- [Supplied passage]
"""
EKS Operation Review — AWS DevOps Agent Skill¶
A comprehensive Amazon EKS operational review skill for AWS DevOps Agent. Conducts best-practices assessments aligned with the EKS Best Practices Guide and generates a shareable report artifact per cluster.
What It Does¶
When activated via Chat, this skill instructs the DevOps Agent to:
- Discover EKS clusters in the configured account/regions.
- Collect cluster configuration, K8s resources, node groups, add-ons, networking, security, and workloads. K8s API is preferred when reachable; AWS APIs are used as fallback.
- Collect 7-day historical CloudWatch metrics, control-plane logs, and CloudTrail events.
- Analyze against 12 EKS best-practices sections (Security, Reliability, Networking, Scalability, Cost Optimization, Karpenter, Cluster Upgrades, etc.).
- Generate a shareable report artifact per cluster, named
eks-review-<cluster-name>-<YYYY-MM-DD>.md.
Agent Types¶
This skill is intended for the following agent types (selected in the Operator Web App at upload time):
- On-demand — conversational invocation in Chat ("review my EKS cluster", "EKS health check").
- Evaluation — proactive operational improvement recommendations.
Select Generic instead if you want the skill available to all agent types.
Prerequisites¶
1. An AWS DevOps Agent Space with the target AWS account¶
You need an existing Agent Space with the target AWS account configured as a cloud source.
2. Integrate the DevOps Agent with each EKS cluster¶
This grants the Agent Space's IAM role read-only Kubernetes API access via an EKS access entry. Repeat for each cluster you want to review.
Reference: AWS EKS access setup
a. Get the Agent Space IAM role ARN
In the AWS DevOps Agent console, open your Agent Space → Capabilities → Cloud → Primary Source → Edit. Copy the IAM role ARN.
b. Verify cluster authentication mode
In the Amazon EKS console, open the cluster → Access tab. The Authentication mode must include EKS API. If it doesn't, switch to a mode that does (note: this change cannot be reverted).
c. Create the access entry
On the cluster's Access tab:
- Click Create access entry.
"""
- [Required work]
Using the page on the EKS Operation Review skill, decide whether each statement below agrees with it. Reply yes or no for each one, and quote the exact words that settle it.
1. The skill turns to AWS APIs first and uses the K8s API only as a fallback.
2. The CloudWatch metrics it collects cover 7 days.
3. Switching the authentication mode can be undone later.

- [Data segment]
"""
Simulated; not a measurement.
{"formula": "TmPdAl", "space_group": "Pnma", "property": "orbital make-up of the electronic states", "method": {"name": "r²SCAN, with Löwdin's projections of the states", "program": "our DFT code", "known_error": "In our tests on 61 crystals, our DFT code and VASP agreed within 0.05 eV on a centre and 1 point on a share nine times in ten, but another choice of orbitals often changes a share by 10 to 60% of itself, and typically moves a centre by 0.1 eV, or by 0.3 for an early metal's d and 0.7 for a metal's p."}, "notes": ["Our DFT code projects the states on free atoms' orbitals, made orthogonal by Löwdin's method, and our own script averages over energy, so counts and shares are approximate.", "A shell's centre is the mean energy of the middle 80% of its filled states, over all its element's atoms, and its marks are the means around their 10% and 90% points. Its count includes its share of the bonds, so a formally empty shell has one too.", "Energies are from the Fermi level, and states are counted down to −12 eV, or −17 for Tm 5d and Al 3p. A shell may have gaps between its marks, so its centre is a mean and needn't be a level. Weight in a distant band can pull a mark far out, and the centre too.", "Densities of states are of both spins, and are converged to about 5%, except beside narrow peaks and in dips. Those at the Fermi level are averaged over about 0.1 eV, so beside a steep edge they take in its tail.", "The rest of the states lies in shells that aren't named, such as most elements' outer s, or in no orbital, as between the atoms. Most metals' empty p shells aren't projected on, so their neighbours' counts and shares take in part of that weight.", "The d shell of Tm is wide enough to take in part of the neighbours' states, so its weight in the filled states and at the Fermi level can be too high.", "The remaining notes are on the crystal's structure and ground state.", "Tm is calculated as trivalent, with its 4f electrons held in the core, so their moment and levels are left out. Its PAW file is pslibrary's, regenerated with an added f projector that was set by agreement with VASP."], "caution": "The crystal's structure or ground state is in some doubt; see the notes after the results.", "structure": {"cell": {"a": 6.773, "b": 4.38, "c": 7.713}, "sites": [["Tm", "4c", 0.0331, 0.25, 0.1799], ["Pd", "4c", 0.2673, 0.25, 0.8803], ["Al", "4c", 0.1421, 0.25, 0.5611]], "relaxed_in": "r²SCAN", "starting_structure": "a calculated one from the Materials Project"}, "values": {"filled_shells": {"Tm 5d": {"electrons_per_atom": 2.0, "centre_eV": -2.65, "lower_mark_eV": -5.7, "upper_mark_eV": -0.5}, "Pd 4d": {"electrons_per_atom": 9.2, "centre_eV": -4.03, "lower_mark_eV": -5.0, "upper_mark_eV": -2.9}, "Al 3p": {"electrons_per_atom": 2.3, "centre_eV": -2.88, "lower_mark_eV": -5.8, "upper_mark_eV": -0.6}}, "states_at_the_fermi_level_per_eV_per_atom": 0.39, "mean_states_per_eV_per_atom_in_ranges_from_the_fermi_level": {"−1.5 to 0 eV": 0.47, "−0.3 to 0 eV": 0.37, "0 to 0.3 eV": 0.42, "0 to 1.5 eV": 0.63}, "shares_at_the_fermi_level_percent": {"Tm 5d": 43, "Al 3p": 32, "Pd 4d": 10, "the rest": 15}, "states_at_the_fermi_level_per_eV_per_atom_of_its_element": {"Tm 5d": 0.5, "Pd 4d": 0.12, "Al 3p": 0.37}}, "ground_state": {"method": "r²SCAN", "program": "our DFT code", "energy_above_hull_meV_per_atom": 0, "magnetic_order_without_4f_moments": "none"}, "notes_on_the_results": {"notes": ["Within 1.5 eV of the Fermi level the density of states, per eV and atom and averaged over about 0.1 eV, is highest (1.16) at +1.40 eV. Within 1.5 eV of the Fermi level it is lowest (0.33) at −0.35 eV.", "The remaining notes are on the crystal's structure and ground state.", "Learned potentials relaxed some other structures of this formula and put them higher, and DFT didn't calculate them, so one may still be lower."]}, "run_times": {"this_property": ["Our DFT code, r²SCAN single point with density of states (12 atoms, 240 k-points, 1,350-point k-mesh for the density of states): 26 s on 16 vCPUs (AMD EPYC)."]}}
"""
- [Task output]
1. No: "K8s API is preferred when reachable; AWS APIs are used as fallback."
2. Yes: "Collect 7-day historical CloudWatch metrics"
3. No: "this change cannot be reverted"